- [Problem description]: Using the entries that follow, write out the line containing "Sn3CGe2 in P3m1", the line containing "Within PET-MAD-S 1.6", and every line between them, exactly and nothing else.

─── Information shown

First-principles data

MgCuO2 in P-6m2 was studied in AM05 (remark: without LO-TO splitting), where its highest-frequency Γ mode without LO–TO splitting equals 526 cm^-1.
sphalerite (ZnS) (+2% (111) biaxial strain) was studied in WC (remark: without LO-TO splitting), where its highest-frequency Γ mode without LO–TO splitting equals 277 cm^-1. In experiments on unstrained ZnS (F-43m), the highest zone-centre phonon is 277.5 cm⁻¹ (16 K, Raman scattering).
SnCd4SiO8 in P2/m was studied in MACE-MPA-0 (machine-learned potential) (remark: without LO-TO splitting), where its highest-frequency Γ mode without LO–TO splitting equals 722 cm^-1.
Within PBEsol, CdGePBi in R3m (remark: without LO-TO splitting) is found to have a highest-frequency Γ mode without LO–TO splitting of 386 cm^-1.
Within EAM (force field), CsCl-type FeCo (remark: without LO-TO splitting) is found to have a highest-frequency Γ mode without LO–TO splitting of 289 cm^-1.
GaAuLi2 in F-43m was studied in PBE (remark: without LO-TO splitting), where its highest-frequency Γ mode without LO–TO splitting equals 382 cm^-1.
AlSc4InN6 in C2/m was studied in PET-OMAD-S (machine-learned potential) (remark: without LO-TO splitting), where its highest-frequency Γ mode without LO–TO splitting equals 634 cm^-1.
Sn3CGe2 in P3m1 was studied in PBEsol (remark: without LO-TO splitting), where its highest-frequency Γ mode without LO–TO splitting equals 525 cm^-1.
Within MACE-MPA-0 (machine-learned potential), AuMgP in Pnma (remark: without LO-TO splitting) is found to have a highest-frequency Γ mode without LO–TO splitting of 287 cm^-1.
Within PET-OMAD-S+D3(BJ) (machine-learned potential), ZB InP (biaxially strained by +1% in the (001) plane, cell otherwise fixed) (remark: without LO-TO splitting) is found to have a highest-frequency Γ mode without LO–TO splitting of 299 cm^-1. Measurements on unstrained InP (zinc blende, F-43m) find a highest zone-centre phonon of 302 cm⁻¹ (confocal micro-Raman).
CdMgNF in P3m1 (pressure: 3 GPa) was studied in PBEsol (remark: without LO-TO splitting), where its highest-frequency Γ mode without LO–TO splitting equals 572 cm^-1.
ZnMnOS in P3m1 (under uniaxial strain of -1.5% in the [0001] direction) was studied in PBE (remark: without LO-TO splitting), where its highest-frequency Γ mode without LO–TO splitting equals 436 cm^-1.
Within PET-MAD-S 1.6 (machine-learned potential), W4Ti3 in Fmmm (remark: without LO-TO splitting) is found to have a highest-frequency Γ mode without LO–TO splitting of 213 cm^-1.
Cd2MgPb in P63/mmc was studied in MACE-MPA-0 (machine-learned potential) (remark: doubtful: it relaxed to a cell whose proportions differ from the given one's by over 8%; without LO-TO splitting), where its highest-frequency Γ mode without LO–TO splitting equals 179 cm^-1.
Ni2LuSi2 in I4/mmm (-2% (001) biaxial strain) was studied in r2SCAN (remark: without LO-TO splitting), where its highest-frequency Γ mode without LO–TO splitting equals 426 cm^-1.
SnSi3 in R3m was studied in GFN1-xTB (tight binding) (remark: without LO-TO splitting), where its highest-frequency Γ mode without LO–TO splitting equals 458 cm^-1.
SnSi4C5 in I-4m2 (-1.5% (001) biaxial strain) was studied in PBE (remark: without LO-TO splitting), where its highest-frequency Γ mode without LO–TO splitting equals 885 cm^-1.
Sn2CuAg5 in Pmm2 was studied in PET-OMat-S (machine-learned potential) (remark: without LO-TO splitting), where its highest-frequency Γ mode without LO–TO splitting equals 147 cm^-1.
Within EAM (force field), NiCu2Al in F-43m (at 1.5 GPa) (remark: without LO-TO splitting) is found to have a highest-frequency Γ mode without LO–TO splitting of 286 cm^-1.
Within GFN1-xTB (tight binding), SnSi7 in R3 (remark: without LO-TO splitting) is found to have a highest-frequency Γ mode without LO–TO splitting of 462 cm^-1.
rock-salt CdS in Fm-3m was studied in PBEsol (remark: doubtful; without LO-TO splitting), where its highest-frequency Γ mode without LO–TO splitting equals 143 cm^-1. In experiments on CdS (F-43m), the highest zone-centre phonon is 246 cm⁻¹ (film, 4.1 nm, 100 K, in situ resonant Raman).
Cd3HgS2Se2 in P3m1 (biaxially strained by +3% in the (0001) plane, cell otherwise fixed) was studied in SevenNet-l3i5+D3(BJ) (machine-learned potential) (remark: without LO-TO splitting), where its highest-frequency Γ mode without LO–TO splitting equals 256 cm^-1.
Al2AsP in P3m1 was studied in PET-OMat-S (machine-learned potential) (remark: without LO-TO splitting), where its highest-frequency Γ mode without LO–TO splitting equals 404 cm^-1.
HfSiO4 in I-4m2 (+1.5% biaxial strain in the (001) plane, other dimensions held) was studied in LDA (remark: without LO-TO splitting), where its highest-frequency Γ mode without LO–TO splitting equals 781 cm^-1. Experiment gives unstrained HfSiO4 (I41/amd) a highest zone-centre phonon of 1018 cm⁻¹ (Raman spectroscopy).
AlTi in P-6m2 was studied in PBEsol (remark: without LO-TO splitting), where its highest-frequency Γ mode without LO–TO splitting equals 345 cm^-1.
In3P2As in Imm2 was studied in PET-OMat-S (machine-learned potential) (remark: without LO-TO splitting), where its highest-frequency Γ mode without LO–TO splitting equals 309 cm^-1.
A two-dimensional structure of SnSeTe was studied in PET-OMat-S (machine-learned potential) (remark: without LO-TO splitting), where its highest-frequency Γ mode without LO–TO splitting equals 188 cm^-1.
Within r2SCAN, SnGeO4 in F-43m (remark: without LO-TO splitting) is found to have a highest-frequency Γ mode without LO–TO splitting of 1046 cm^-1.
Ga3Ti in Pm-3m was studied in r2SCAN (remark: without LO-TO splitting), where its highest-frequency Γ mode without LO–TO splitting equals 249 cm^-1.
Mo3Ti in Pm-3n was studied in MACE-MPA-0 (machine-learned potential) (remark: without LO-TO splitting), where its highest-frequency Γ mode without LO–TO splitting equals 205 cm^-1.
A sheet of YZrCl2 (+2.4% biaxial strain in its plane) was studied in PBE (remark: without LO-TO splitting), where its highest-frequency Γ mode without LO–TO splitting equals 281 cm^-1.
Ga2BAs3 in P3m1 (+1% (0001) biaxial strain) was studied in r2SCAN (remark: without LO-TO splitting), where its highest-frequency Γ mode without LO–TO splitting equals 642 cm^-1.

──────
─── Information shown

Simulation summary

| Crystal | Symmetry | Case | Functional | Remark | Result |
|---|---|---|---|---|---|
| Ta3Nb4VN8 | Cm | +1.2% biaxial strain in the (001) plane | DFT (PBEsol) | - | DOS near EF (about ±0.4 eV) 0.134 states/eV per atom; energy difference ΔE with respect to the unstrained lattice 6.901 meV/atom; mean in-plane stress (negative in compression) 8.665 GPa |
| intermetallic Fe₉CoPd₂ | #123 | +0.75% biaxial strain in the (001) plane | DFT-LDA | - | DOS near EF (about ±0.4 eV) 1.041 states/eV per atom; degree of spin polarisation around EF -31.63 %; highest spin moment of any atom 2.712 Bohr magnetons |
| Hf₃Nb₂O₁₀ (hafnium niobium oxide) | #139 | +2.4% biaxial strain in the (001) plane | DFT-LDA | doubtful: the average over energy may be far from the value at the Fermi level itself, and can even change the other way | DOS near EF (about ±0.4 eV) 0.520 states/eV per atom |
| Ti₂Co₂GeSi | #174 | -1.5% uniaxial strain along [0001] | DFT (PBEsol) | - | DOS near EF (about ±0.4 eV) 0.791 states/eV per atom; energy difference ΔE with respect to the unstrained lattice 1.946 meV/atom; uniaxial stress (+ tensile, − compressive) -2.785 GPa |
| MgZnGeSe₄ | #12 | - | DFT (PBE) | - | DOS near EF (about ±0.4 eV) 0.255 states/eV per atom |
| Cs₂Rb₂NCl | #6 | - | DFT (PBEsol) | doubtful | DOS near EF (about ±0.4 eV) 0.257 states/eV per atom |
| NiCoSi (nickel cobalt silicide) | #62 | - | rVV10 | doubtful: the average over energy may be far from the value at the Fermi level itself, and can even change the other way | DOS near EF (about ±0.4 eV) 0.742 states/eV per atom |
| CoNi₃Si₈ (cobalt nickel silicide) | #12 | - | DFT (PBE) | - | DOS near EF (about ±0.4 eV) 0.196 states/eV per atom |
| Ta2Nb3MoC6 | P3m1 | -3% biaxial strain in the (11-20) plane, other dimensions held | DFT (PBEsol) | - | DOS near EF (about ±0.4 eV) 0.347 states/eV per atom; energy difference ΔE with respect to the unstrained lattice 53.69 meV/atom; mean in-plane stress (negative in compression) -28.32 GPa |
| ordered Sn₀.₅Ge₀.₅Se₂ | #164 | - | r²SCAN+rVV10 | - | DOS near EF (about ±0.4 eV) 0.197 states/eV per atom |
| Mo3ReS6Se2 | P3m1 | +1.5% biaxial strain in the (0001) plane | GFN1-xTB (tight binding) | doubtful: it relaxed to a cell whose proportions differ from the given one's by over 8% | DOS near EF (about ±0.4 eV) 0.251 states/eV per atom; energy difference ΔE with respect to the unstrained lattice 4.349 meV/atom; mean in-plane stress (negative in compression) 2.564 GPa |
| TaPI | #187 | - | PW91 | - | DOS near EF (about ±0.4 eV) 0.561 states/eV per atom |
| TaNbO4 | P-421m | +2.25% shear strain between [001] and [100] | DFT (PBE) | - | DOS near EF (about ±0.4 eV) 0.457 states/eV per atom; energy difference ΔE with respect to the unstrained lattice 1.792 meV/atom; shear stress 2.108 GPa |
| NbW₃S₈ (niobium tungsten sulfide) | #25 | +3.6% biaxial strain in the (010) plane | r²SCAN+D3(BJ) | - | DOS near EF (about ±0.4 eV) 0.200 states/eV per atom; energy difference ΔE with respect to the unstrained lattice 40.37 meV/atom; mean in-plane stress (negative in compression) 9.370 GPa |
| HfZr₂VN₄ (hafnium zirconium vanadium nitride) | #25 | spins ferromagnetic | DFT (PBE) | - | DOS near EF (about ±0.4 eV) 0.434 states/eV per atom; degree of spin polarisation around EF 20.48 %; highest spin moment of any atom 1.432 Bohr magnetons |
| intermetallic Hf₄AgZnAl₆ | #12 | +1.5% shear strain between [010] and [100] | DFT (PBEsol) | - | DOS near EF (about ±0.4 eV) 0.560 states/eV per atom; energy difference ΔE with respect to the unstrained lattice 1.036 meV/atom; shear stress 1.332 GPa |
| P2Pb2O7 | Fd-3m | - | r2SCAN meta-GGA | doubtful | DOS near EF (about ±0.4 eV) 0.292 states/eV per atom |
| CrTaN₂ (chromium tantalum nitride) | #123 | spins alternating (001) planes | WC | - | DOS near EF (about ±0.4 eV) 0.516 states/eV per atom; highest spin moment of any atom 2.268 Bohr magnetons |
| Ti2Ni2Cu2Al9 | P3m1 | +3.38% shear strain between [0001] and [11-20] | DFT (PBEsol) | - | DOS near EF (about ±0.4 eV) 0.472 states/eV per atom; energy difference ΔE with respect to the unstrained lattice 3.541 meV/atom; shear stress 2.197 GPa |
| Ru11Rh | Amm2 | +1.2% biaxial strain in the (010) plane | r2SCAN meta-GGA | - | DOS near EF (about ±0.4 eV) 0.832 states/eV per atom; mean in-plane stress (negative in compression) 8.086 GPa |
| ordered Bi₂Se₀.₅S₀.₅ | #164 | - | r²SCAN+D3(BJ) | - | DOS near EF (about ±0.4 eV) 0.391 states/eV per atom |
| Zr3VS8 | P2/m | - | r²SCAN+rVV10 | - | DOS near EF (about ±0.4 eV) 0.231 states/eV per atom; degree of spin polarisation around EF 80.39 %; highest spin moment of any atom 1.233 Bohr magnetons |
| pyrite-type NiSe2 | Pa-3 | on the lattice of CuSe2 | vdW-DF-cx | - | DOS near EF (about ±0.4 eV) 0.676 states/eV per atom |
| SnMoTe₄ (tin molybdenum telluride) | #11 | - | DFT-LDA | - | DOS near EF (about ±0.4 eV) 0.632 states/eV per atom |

──────

- [Result of this task]:
Sn3CGe2 in P3m1 was studied in PBEsol (remark: without LO-TO splitting), where its highest-frequency Γ mode without LO–TO splitting equals 525 cm^-1.
Within MACE-MPA-0 (machine-learned potential), AuMgP in Pnma (remark: without LO-TO splitting) is found to have a highest-frequency Γ mode without LO–TO splitting of 287 cm^-1.
Within PET-OMAD-S+D3(BJ) (machine-learned potential), ZB InP (biaxially strained by +1% in the (001) plane, cell otherwise fixed) (remark: without LO-TO splitting) is found to have a highest-frequency Γ mode without LO–TO splitting of 299 cm^-1. Measurements on unstrained InP (zinc blende, F-43m) find a highest zone-centre phonon of 302 cm⁻¹ (confocal micro-Raman).
CdMgNF in P3m1 (pressure: 3 GPa) was studied in PBEsol (remark: without LO-TO splitting), where its highest-frequency Γ mode without LO–TO splitting equals 572 cm^-1.
ZnMnOS in P3m1 (under uniaxial strain of -1.5% in the [0001] direction) was studied in PBE (remark: without LO-TO splitting), where its highest-frequency Γ mode without LO–TO splitting equals 436 cm^-1.
Within PET-MAD-S 1.6 (machine-learned potential), W4Ti3 in Fmmm (remark: without LO-TO splitting) is found to have a highest-frequency Γ mode without LO–TO splitting of 213 cm^-1.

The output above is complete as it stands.